TRENTON, N.J. (AP) — The tests used by a New Jersey agency responsible for awarding millions of dollars in tax breaks to businesses had deficiencies that may have lead to improperly awarded incentives, a task force said Thursday.
The task force set up last year by Democratic Gov. Phil Murphy issued its second report Thursday on the now-expired tax credit program run by the Economic Development Authority. The 88-page document reflected a number of conclusions the body found seven months ago when it published a preliminary report.
Another top finding was that the authority had bias toward approving the credits, something it referred to as a “culture of getting to yes" on the question of awarding tax breaks.

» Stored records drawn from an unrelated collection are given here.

r²SCAN gives W2Rh3Pt3 [No. 6] a mean atoms-in-molecules (AIM) basin volume for W of 12.8 Å3, a mean atoms-in-molecules (AIM) basin volume for Rh of 14.2 Å3 and a mean atoms-in-molecules (AIM) basin volume for Pt of 16.3 Å3.

r2SCAN+rVV10 gives MgN2I2 [No. 12] an average net Bader charge per Mg atom of 1.68 e, an average net Bader charge per N atom of -0.01 e and an average net Bader charge per I atom of -0.83 e.

r2SCAN + SOC predicts that Pb3Al2F12 [No. 14] has a spin-orbit-induced spin splitting in the valence band of 0.00 meV, a linear spin-splitting coefficient for holes of 0.00 eV Å, a CB spin splitting of 0.00 meV and a conduction-band spin-splitting constant α of 0.00 eV Å.

r²SCAN gives Sr2Ti7O16 [No. 148] a B/G ratio of 2.26, a vl of 8.34 km s⁻¹, a transverse speed of sound of 4.40 km s⁻¹, an average sound velocity of 4.92 km s⁻¹, a Debye temperature of 665 K and a minimal lattice thermal conductivity (k_min) of 2.0 W/m-K.

r2SCAN+rVV10 gives Ag2TeSeS2 [No. 36] an electron effective mass along c of 0.76 m₀, a conduction-band effective mass along a of 1.4 m₀ and an electron effective mass along the b axis of 1.4 m₀.

r2SCAN+rVV10 predicts that NaUBr4 [C2/m] has an in-plane electron effective mass of 1.3 m₀, an electron DOS mass mde of 1.1 m₀, a CB effective density of states at 300 K of 3e+19 cm⁻³, an energy difference from the first conduction band to the next with the same spin of 0.58 eV, an energy of the opposite-spin conduction band minimum above the CBM of 0.66 eV and a mh of 7.9 m₀.

r2SCAN+rVV10 predicts that C8H14N4O4S2Zn [No. 15] has an average net Bader charge per Zn atom of 1.14 e, an average net Bader charge per C atom of 0.77 e, an average net Bader charge per O atom of -1.26 e, an average net Bader charge per N atom of -1.31 e, an average net Bader charge per H atom of 0.25 e and an average net Bader charge per S atom of -0.23 e.

r²SCAN gives LaTiMnGe2 [No. 119] a fractional change in magnetic moment per fractional change in volume of 0.77 and a B of 85.7 GPa.

r²SCAN gives Mg4Pd2Ga3 [C2/m] a g(EF) of 0.26 per eV per atom.

r2SCAN+U predicts that AgCu6VMo5O24 [No. 1] has a magnetic moment of 0.05 μB per atom.

r2SCAN+rVV10 predicts that C2H4K2N8O2 [No. 14] has a calculated direct band gap of 4.68 eV.

r2SCAN + SOC gives TiPdCuAu [No. 119] an orbital magnetic moment of titanium with spins along c of -0.010 μB, an orbital magnetic moment of palladium with spins along c of 0.006 μB, an orbital magnetic moment of copper with spins along c of 0.004 μB, an orbital magnetic moment of gold with spins along c of 0.005 μB, a Ti orbital moment for magnetization along the a axis of 0.003 μB and a Pd orbital moment for magnetization along the a axis of 0.005 μB.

“The Task Force has observed a general predisposition at the EDA to approve awards for tax incentives, and at higher amounts when possible,” the report said.
Among the deficiencies the task force highlighted was a failure to adequately vet claims made by businesses about the likelihood companies would move jobs out of state, which was a key factor in awarding tax breaks.
The task force also said that its investigation led to voluntary terminations of awards that saved the state $11 million.
In a statement, authority CEO Tim Sullivan said the task force's work played a role in improving performance at the EDA. Sullivan was appointed by Murphy after the governor succeeded Republican Chris Christie in 2018.
Sullivan said he will review the report in detail to look for “further opportunities for improvement."
Murphy impaneled the task force last year after earlier state comptroller and auditor reports questioned whether the development authority had adequate oversight of the tax breaks.
The tax credits in question were enacted under a 2013 bill, but they expired on July 1. Murphy and lawmakers have disagreed over how to move forward. Murphy wants to cap how much is awarded annually, but legislators question whether that will put the state at a disadvantage compared with neighboring states.
Murphy again called on lawmakers to renew the tax breaks in his State of the State address on Tuesday.
The task force made waves last year in state politics.
At one hearing, a whistleblower testified that an unidentified firm she worked for said it was considering leaving the state in order to get credits when she knew the company had already decided to stay.
The second hearing turned up documents showing that firms connected with influential Democratic political powerbroker George Norcross gave inconsistent responses while applying for credits when asked whether they considered leaving the state, a key requirement in most cases for being awarded credits.
That led to Norcross to sue Murphy seeking to block the task force's first report, but a judge disagreed, and the report came out.
The report concluded that special interests, particularly those linked to Norcross, helped write the legislation to benefit stakeholders, who later did benefit.
Norcross disputes the findings and has suggested the task force amounts to a political witch hunt. He defended his businesses in a hearing before lawmakers, saying the task force's work contained misstatements and “mischaracterizations."